The investigation found the settlements’ councils “provided insufficient evidence” that proper planning, risk assessments and consultations were done before the joint venture agreement was signed.
The letter includes a ministerial order signed by Ganley requiring a community information meeting — with 21 days’ notice — is held in each of the settlements. It also requires a forest management plan and a risk assessment. Ganley will also appoint an inspector to ensure the order is fulfilled.
Ganley said in a statement the order was issued “to enhance the accountability and transparency of these settlements.”

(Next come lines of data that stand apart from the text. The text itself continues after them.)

PBE gives Al4PAs3 (Cm) an E_form of -0.52 eV per atom.
r2SCAN predicts that Ba₂InSbO₆ (P4/mmm) has an E_form of -2.34 eV per atom.
SevenNet-l3i5 (machine-learned potential) predicts that Sr₅Ag₄Al (P4/mmm) has an E_form of -0.25 eV per atom.
PET-MAD-S 1.6 (machine-learned potential) gives NaYSeTe (R3m) an E_form of -1.80 eV per atom.
revTPSS predicts that NbMoSe₂Te₂ (Pm) (remark: doubtful: it includes the strain energy of another functional's geometry) has an E_form of -0.54 eV per atom.
PBEsol predicts that Y2AsPO8 (I-4m2) has an E_form of -2.81 eV per atom.
RPBE gives ordered PbSe₀.₅Te₀.₅ (P3m1) an E_form of -0.43 eV per atom.
PBEsol gives Ag₃Li₃Ga₂ (P6̄m2) an E_form of -0.19 eV per atom.
PBE+U predicts that Cs₂KNiF₆ (Fm3̄m) has an E_form of -2.67 eV per atom.
PET-MAD-S 1.6 (machine-learned potential) predicts that ordered ZnS₀.₆Se₀.₄ (R3m) has an E_form of -0.95 eV per atom.
r2SCAN predicts that a 2D sheet of Pb₃GeSe₄ (remark: doubtful: it includes the strain energy of another functional's geometry) has an E_form of -0.25 eV per atom.
PBE gives ScVSi2S2 (P4mm) an E_form of -0.82 eV per atom.
rSCAN gives delta-TaN (Fm-3m) (remark: doubtful: it includes the strain energy of another functional's geometry) an E_form of -1.00 eV per atom. Experimentally, TaN (phase not stated) has a formation enthalpy of -58.2 kcal/mol (298 K).
LDA gives Ag₆InPb (P4/mmm) an E_form of 0.02 eV per atom.
PBE predicts that Mg₂WB₆ (P6/mmm) (remark: doubtful: it includes the strain energy of another functional's geometry) has an E_form of -0.15 eV per atom.
r2SCAN gives ZrSiO₄ (Cm) an E_form of -3.25 eV per atom. Measurements on ZrSiO4 (zircon, I41/amd) find a formation enthalpy of -2033.4 kJ/mol.
PBE gives SrCaRu₂O₆ (P4/mmm) (remark: doubtful: it includes the strain energy of another functional's geometry) an E_form of -1.73 eV per atom.
SCAN predicts that Zr3NbN4 (Pm-3m) (remark: doubtful: it includes the strain energy of another functional's geometry) has an E_form of -1.74 eV per atom.
PBE gives ordered Sn₀.₅Si₀.₅O₂ (R3̄m) (remark: doubtful) an E_form of -1.99 eV per atom.
PBEsol gives Lu₃ZrSe₄ (Pm3̄m) an E_form of -1.48 eV per atom.
SevenNet-l3i5 (machine-learned potential) predicts that Al₃B₅N₈ (P3m1) (remark: doubtful: it includes the strain energy of another functional's geometry) has an E_form of -0.59 eV per atom.
rSCAN gives Ga₄P (P4̄3m) (remark: doubtful: it includes the strain energy of another functional's geometry) an E_form of 0.19 eV per atom.
PBEsol gives LiAgCuTe₂ (C2/m) an E_form of -0.05 eV per atom.
AM05 gives Zr₄In₂BO (P3̄m1) (remark: doubtful: it includes the strain energy of another functional's geometry) an E_form of -0.97 eV per atom.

Calculated properties

Formula, Space group, System, Method, Remark, Result
tetragonal Cr7Ga, "I4/mmm, No. 139", -, DFT (r2SCAN), doubtful, polycrystalline shear wave velocity 4.168 km/s; θD from elastic constants 574.8 K
Ca2PI, P3m1, -, DFT (LDA), without LO-TO splitting, highest-frequency Γ mode without LO–TO splitting 267 cm-1
orthorhombic Cs2SnF2Br2Cl2, "Fmmm, No. 69", same cell size and shape as Cs2GeF2Br2Cl2, hybrid DFT (HSE06), -, computed energy gap 4.18 eV
BTe3O3F15, P63/m, +1.5% biaxial strain in the (0001) plane, GW (G0W0 from r²SCAN), -, computed Eg^dir 9.111 eV
BaCrF6, Fm-3m, -, MACE-MPA-0 (machine-learned potential), without LO-TO splitting, highest-frequency Γ mode without LO–TO splitting 533 cm-1
NaAu3ZrTe4, P-42m, -, mTASK, doubtful, effective mass of electrons 2.74 m_0
rhombohedral In2Al2As3Sb, "R3m, No. 160", -, DFT (r2SCAN), -, D_calc 4.824 g/cm3; avg. NN distance rNN 2.557 angstrom; a 4.237 angstrom; unit-cell edge length c 41.87 angstrom; mean distance d_avg of the 4 nearest atoms from the As site 2.574 angstrom
NiAgPd2In2, P3m1, -, rMS-RPBEl, -, average DOS within approximately ±0.2 eV of the Fermi level 0.450 states/eV per atom
rhombohedral Ge7SiC8, "R3m, No. 160", pressure: 0.5 GPa, rev-vdW-DF2, -, atomic volume 12.4 Å3/atom
tetragonal Y3Pd2Mg, "P4/mmm, No. 123", same cell size and shape as Y3Pd2Al, DFT-PBEsol, -, computed energy gap 0.00 eV
GaAl6NAs6, Cm, on the lattice of GaAl6NP6, hybrid DFT (HSE06), -, computed Eg^dir 1.162 eV
Ti2Co, I4/mmm, -1.2% uniaxial strain along [110], HSE03, -, magnetic moment 0.19 Bohr magnetons per atom
trigonal Pt3Pd2Cu, "P-3m1, No. 164", -, PET-OMat-S (machine-learned potential), -, GH 57.12 GPa; Young's modulus (Voigt–Reuss–Hill average) 156.7 GPa; c11 324.6 GPa; c12 157.9 GPa; c13 144.3 GPa; c33 292.4 GPa
tetragonal Co4RhAl5, "P4/mmm, No. 123", -, optB88-vdW, doubtful: it includes the strain energy of another functional's geometry, formation energy -0.68 eV atom⁻¹
orthorhombic Fe5SbAs3, "Imm2, No. 44", -, PBEsol+DMFT, -, maximum PM-phase persistent d-shell moment 1.415 μB; largest instantaneous d-shell moment m_inst 2.133 μB; quasiparticle mass enhancement 2.462
orthorhombic Ta5Ga6, "Cmmm, No. 65", pressure: 5 GPa, DFT-PBEsol, -, average DOS within approximately ±0.4 eV of the Fermi level 0.430 states/eV per atom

Calculated properties

With HSE06, we obtain for the manganese tantalum oxide MnTaO4 (P2/c) a computed energy band gap of 2.26 eV.
Calculations on the scandium palladium antimonide ScPd8Sb2 (Immm) with r2SCAN yield a free-carrier plasma energy without interband screening of 3.90 eV, a smallest principal Drude plasma energy ħω_p of 3.00 eV, a Q_LSP (−ε′/ε″) at 633 nm of 0.14, an opaque-surface solar absorptance α_sol of 41 %, a visible light transmittance of a 10 nm film of 24 % and a spectral width of the hyperbolic regime of 0.00 eV.
Calculations on Ru3Ir5 (Pmm2) with r2SCAN yield a mean Bader charge on ruthenium atoms of 0.17 e and a mean Bader charge on iridium atoms of -0.10 e.
With r2SCAN, we obtain for the scandium cobalt phosphide ScCo2P2 (I4/mmm) an average QTAIM atomic volume of Sc of 10.4 Å^3, an average QTAIM atomic volume of Co of 11.1 Å^3 and an average QTAIM atomic volume of P of 15.4 Å^3.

First-principles data

Si(001)-2×1 with adsorbed H on all spectator sites, band of the antisymmetric deformation of SiH3 bonded to Si (mixed with the antisymmetric deformation of SiH3 bonded to Ge; 2 modes per cell) at the reacting site after the step Si2H6(g) → SiH3* + SiH3* (at neighbouring atoms of two dimers in one row (bare Si and bare Ge)), 2.4 nm² surface cell / PBEsol (remark: not checked against measurements; the product may have lower forms; rough, from few k-points) / IR intensity per cell summed over both in-plane directions 98 km/mol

In July 2014 the settlements agreed with Active Energy Group to form the Kaquo Forestry and Natural Resources Development Corp. to commercialize timber from mature forests covering 250,000 hectares of Métis land.
The deal would have Kaquo pay the settlements for the rights to harvest the timber, which would be turned into biofuel. The settlements would run operations and Kaquo in exchange would provide community infrastructure.
Active Energy Group and the three settlements will each hold 45 per cent of the shares. The remaining 10 per cent goes to B.C. Grand Chief and Kaquo board chairman Ron Derrickson.
The investigation was ordered by former premier Jim Prentice in early 2015 after several people complained to the ministry about how the agreement was managed. Concerns were also raised about the potential 197-year life of the agreement.
Active Energy Group expects the project to proceed as soon as January 2016, but is consulting with the Métis settlements on the new conditions.
The company’s chief executive said in an interview Friday the company did its due diligence while consulting on the project with the settlements’ members.
“The investigation should never have gone forward,” Richard Spinks said by phone from Warsaw, Poland.
“They assumed, I’m sure, that we would give up and leave and go and do business elsewhere, but it’s become almost a matter of principle.”
Another meeting is scheduled for Sept. 28 in High Prairie, he added. But because the ministerial order was made on Monday and requires the settlements provide 21 days’ notice, another public consultation meeting will have to be held at a future date, Spinks noted.
The order is adding further delays to a project that will eventually employ 700 people, Spinks said. He said he has already put $2 million US toward the project.
The KPMG investigation cost $140,000.